-- WHAT IS NEEDED --
Each entry below must appear in the output exactly as written.

· · · · · · ·

Task: estimate the r2SCAN result for NbFeIr2 (P4/mmm) (remark: doubtful).
Answer: shear modulus (Hill average) 118.2 GPa, Young's modulus (Hill average) 308.1 GPa, elastic constant C11 342.7 GPa, elastic constant C12 187.2 GPa, elastic constant C13 223.0 GPa and elastic constant C33 415.0 GPa

Task: estimate the PET-OMat-S (machine-learned potential) result for K₂PdS₂ (No. 36) (remark: without LO-TO splitting).
Answer: highest zone-center phonon frequency 312 cm-1

Q: What does r2SCAN-L give for MoNi7 (Fm-3m) (remark: doubtful: it includes the strain energy of another functional's geometry)?
A: The formation energy is 0.1 eV/atom.

Task: estimate the r2SCAN result for MnNi2In3 (P4/mmm).
Answer: elastic Debye temperature 284.3 K

Task: estimate the SOGGA11 result for Si7Ge2Sn5 (R3m) (at 4 GPa).
Answer: calculated band gap 0.0 eV

Q: What does PET-MAD-S 1.6 (machine-learned potential) give for CuAl₂SbSe₂ (No. 119)?
A: The shear modulus (Hill average) is 28.89 GPa, the Young's modulus (Hill average) is 74.64 GPa, the elastic constant C11 is 106.2 GPa, the elastic constant C12 is 26.94 GPa, the elastic constant C13 is 47.32 GPa and the elastic constant C33 is 81.90 GPa.

Task: estimate the WC result for Li3AgCl4 (R3m).
Answer: calculated band gap 2.6 eV

Q: What does PET-MAD-S 1.6+D3(BJ) (machine-learned potential) give for C₁₁H₂₄Cl₆Ga₂Te₂ (No. 2)?
A: The formation energy is -0.4 eV/atom.

Experiment gives ZrSi (Pnma) a volume of 17.41 Å³/atom (diffraction).
Q: What does HSE06 give for FeB-type ZrSi?
A: The volume is 17 Å³/atom.

Q: What does r2SCAN give for Pt₃CuZn₄ (No. 63)?
A: The formation energy is -0.5 eV/atom.

Q: What does r2SCAN give for SbScO₃ (No. 160)?
A: The density is 4.800 g/cm³, the mean distance to the nearest neighbour is 2.013 Å, the lattice constant a is 5.867 Å, the lattice constant c is 7.477 Å and the mean distance from the Sc site to its 5 nearest neighbours is 2.122 Å.

Q: What does SCAN give for TiTaIrCo₅ (No. 25)?
A: The density of states within about 0.2 eV of the Fermi level is 0.696 states/eV per atom.

In experiments on unstrained LaNbO4 (monoclinic fergusonite, C2/c), the band gap is 4.35 eV (powder, UV-vis diffuse reflectance).
Task: estimate the HSE06 result for fergusonite LaNbO₄ (No. 15) (strained +0.75% in shear between [100] and [010]).
Answer: calculated smallest direct gap 5.515 eV, hole mass (harmonic mean over directions) 1.709 m_e, energy relative to the unstrained cell 0.092 meV/atom and shear stress 0.198 GPa

Task: estimate the PBEsol result for RbFeI3 (P63/mmc) (spins parallel).
Answer: density of states within about 0.4 eV of the Fermi level 0.700 states/eV per atom, spin polarisation near the Fermi level -93.63 % and largest spin moment on one atom 3.333 μB

Task: estimate the r2SCAN+D3(BJ)-ATM result for In4SnTe4 (Pa-3).
Answer: formation energy -0.4 eV/atom

Task: estimate the SevenNet-l3i5 (machine-learned potential) result for AgCu₂TiSe₄ (No. 121).
Answer: volume 24 Å³/atom

Task: estimate the r2SCAN result for Zr3NbMg2C2 (P3m1).
Answer: volume 18 Å³/atom

Q: What does r2SCAN+rVV10 give for MnGeO₂ (No. 36) ((010) in-plane biaxial strain of +2%)?
A: The volume is 13 Å³/atom.

Task: estimate the PET-MAD-S 1.6 (machine-learned potential) result for PdCu4 (P42/m) (+2.4% biaxial strain in the (001) plane, other dimensions held).
Answer: energy relative to the unstrained cell 11.19 meV/atom and mean in-plane stress, positive in tension 5.881 GPa

Task: estimate the MACE-MPA-0 (machine-learned potential) result for MgFe₂B₂ (No. 139) (remark: not the ground state).
Answer: elastic constant C44 83.62 GPa and Poisson's ratio (Hill average) 0.296

Task: estimate the MACE-MPA-0 (machine-learned potential) result for RbScHf2O6 (P4/mmm).
Answer: elastic constant C44 43.26 GPa, Poisson's ratio (Hill average) 0.271, longitudinal speed of sound in a polycrystal 5.972 km/s, transverse speed of sound in a polycrystal 3.349 km/s and elastic Debye temperature 447.9 K

Q: What does SevenNet-l3i5 (machine-learned potential) give for Sc₂Fe₂CoAl (No. 12) ((100) in-plane biaxial strain of -1%)?
A: The volume is 14 Å³/atom.

Task: estimate the r2SCAN-L result for Y₂CoWO₆ (No. 148) (nonmagnetic calculation) (remark: doubtful: it includes the strain energy of another functional's geometry).
Answer: energy relative to the ferromagnetic start 1023 meV per Co atom

Q: What does LDA give for LiPd2Zn (Fm-3m)?
A: The density of states within about 0.2 eV of the Fermi level is 0.166 states/eV per atom and the mean Fermi velocity is 10.67 10⁵ m/s.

· · · · · · ·

-- TASK SOLUTION --
Task: estimate the r2SCAN result for NbFeIr2 (P4/mmm) (remark: doubtful).
Answer: shear modulus (Hill average) 118.2 GPa, Young's modulus (Hill average) 308.1 GPa, elastic constant C11 342.7 GPa, elastic constant C12 187.2 GPa, elastic constant C13 223.0 GPa and elastic constant C33 415.0 GPa

Task: estimate the PET-OMat-S (machine-learned potential) result for K₂PdS₂ (No. 36) (remark: without LO-TO splitting).
Answer: highest zone-center phonon frequency 312 cm-1

Q: What does r2SCAN-L give for MoNi7 (Fm-3m) (remark: doubtful: it includes the strain energy of another functional's geometry)?
A: The formation energy is 0.1 eV/atom.

Task: estimate the r2SCAN result for MnNi2In3 (P4/mmm).
Answer: elastic Debye temperature 284.3 K

Task: estimate the SOGGA11 result for Si7Ge2Sn5 (R3m) (at 4 GPa).
Answer: calculated band gap 0.0 eV

Q: What does PET-MAD-S 1.6 (machine-learned potential) give for CuAl₂SbSe₂ (No. 119)?
A: The shear modulus (Hill average) is 28.89 GPa, the Young's modulus (Hill average) is 74.64 GPa, the elastic constant C11 is 106.2 GPa, the elastic constant C12 is 26.94 GPa, the elastic constant C13 is 47.32 GPa and the elastic constant C33 is 81.90 GPa.

Task: estimate the WC result for Li3AgCl4 (R3m).
Answer: calculated band gap 2.6 eV

Q: What does PET-MAD-S 1.6+D3(BJ) (machine-learned potential) give for C₁₁H₂₄Cl₆Ga₂Te₂ (No. 2)?
A: The formation energy is -0.4 eV/atom.

Experiment gives ZrSi (Pnma) a volume of 17.41 Å³/atom (diffraction).
Q: What does HSE06 give for FeB-type ZrSi?
A: The volume is 17 Å³/atom.

Q: What does r2SCAN give for Pt₃CuZn₄ (No. 63)?
A: The formation energy is -0.5 eV/atom.

Q: What does r2SCAN give for SbScO₃ (No. 160)?
A: The density is 4.800 g/cm³, the mean distance to the nearest neighbour is 2.013 Å, the lattice constant a is 5.867 Å, the lattice constant c is 7.477 Å and the mean distance from the Sc site to its 5 nearest neighbours is 2.122 Å.

Q: What does SCAN give for TiTaIrCo₅ (No. 25)?
A: The density of states within about 0.2 eV of the Fermi level is 0.696 states/eV per atom.

In experiments on unstrained LaNbO4 (monoclinic fergusonite, C2/c), the band gap is 4.35 eV (powder, UV-vis diffuse reflectance).
Task: estimate the HSE06 result for fergusonite LaNbO₄ (No. 15) (strained +0.75% in shear between [100] and [010]).
Answer: calculated smallest direct gap 5.515 eV, hole mass (harmonic mean over directions) 1.709 m_e, energy relative to the unstrained cell 0.092 meV/atom and shear stress 0.198 GPa

Task: estimate the PBEsol result for RbFeI3 (P63/mmc) (spins parallel).
Answer: density of states within about 0.4 eV of the Fermi level 0.700 states/eV per atom, spin polarisation near the Fermi level -93.63 % and largest spin moment on one atom 3.333 μB

Task: estimate the r2SCAN+D3(BJ)-ATM result for In4SnTe4 (Pa-3).
Answer: formation energy -0.4 eV/atom

Task: estimate the SevenNet-l3i5 (machine-learned potential) result for AgCu₂TiSe₄ (No. 121).
Answer: volume 24 Å³/atom

Task: estimate the r2SCAN result for Zr3NbMg2C2 (P3m1).
Answer: volume 18 Å³/atom

Q: What does r2SCAN+rVV10 give for MnGeO₂ (No. 36) ((010) in-plane biaxial strain of +2%)?
A: The volume is 13 Å³/atom.

Task: estimate the PET-MAD-S 1.6 (machine-learned potential) result for PdCu4 (P42/m) (+2.4% biaxial strain in the (001) plane, other dimensions held).
Answer: energy relative to the unstrained cell 11.19 meV/atom and mean in-plane stress, positive in tension 5.881 GPa

Task: estimate the MACE-MPA-0 (machine-learned potential) result for MgFe₂B₂ (No. 139) (remark: not the ground state).
Answer: elastic constant C44 83.62 GPa and Poisson's ratio (Hill average) 0.296

Task: estimate the MACE-MPA-0 (machine-learned potential) result for RbScHf2O6 (P4/mmm).
Answer: elastic constant C44 43.26 GPa, Poisson's ratio (Hill average) 0.271, longitudinal speed of sound in a polycrystal 5.972 km/s, transverse speed of sound in a polycrystal 3.349 km/s and elastic Debye temperature 447.9 K

Q: What does SevenNet-l3i5 (machine-learned potential) give for Sc₂Fe₂CoAl (No. 12) ((100) in-plane biaxial strain of -1%)?
A: The volume is 14 Å³/atom.

Task: estimate the r2SCAN-L result for Y₂CoWO₆ (No. 148) (nonmagnetic calculation) (remark: doubtful: it includes the strain energy of another functional's geometry).
Answer: energy relative to the ferromagnetic start 1023 meV per Co atom

Q: What does LDA give for LiPd2Zn (Fm-3m)?
A: The density of states within about 0.2 eV of the Fermi level is 0.166 states/eV per atom and the mean Fermi velocity is 10.67 10⁵ m/s.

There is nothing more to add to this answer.